A quiet supermarket empire. A mysterious abduction. A ransom that shook Europe. The story behind one of the strangest billionaire disappearances you have never heard about.
Most people walk into Aldi for cheap groceries and a quick shop. What they rarely know is that one of the men behind the supermarket chain was once at the center of one of Germany’s most shocking kidnappings.
Theo Albrecht, co founder of Aldi and one of the richest men in Europe, was abducted in 1971. He was leaving his office at the Aldi North headquarters in Essen when two armed men grabbed him and forced him into a waiting vehicle. Theo disappeared instantly.
His kidnappers, Heinz Joachim Ollenburg and Paul Kron, demanded seven million Deutsche Marks for his release. At the time, this was one of the largest ransom demands Germany had ever seen.
Theo was held for seventeen days before the ransom was paid and he was freed. He survived, but the trauma shaped him for the rest of his life. Already private, he became even more withdrawn. His public appearances stopped entirely. He ran Aldi North from the shadows with almost complete secrecy, while his brother Karl did the same at Aldi South.

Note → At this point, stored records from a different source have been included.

First-principles data

HfO₂ with the monoclinic P21/c structure, Ba acceptors on 3.12% of the cation sublattice, O-site vacancies (1.56%) providing charge compensation (εxx = εyy = -1% referred to the polar phase's (001) plane, this phase's own lowest-energy orientation, one SQS realization, Hf₃₁BaO₆₃) was studied in r2SCAN+rVV10 (remark: not checked against measurements), where its energy relative to the polar Pca21 film equals -21.8 meV per formula unit.
an isolated neutral V–Cu atom pair (lowest-energy state found, separate α and β spatial orbitals) was studied in scalar-relativistic r2SCAN, where its net number of unpaired spins (1.8 Å apart) equals 4 and its net number of unpaired spins (2 Å apart) equals 4.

DFT results

CoGe$_4$Hf$_4$Ni$_3$ in I$\bar{4}$2m, tetragonal; GAM; computed band gap E$_g$: 0.00 eV
Co2Pt4AuCu in P4mm, +3% biaxial strain in the (110) plane, other dimensions held; HSE06; computed band gap E$_g$: 0.00 eV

The story took an even stranger turn when Theo tried to claim the ransom payment as a tax deductible business expense. He argued that he had been kidnapped while working, so the cost should count as a business loss. German tax authorities disagreed, and the case became a legendary example in tax textbooks.
Both kidnappers were eventually caught. Ollenburg later wrote a book about the crime, adding to the bizarre legacy of the case. Yet despite all the investigation, many details of Theo’s seventeen days in captivity have never been publicly clarified.
What is certain is this. Aldi’s silent, minimalist, no frills empire was partly shaped by a founder who survived an ordeal most billionaires never could have imagined.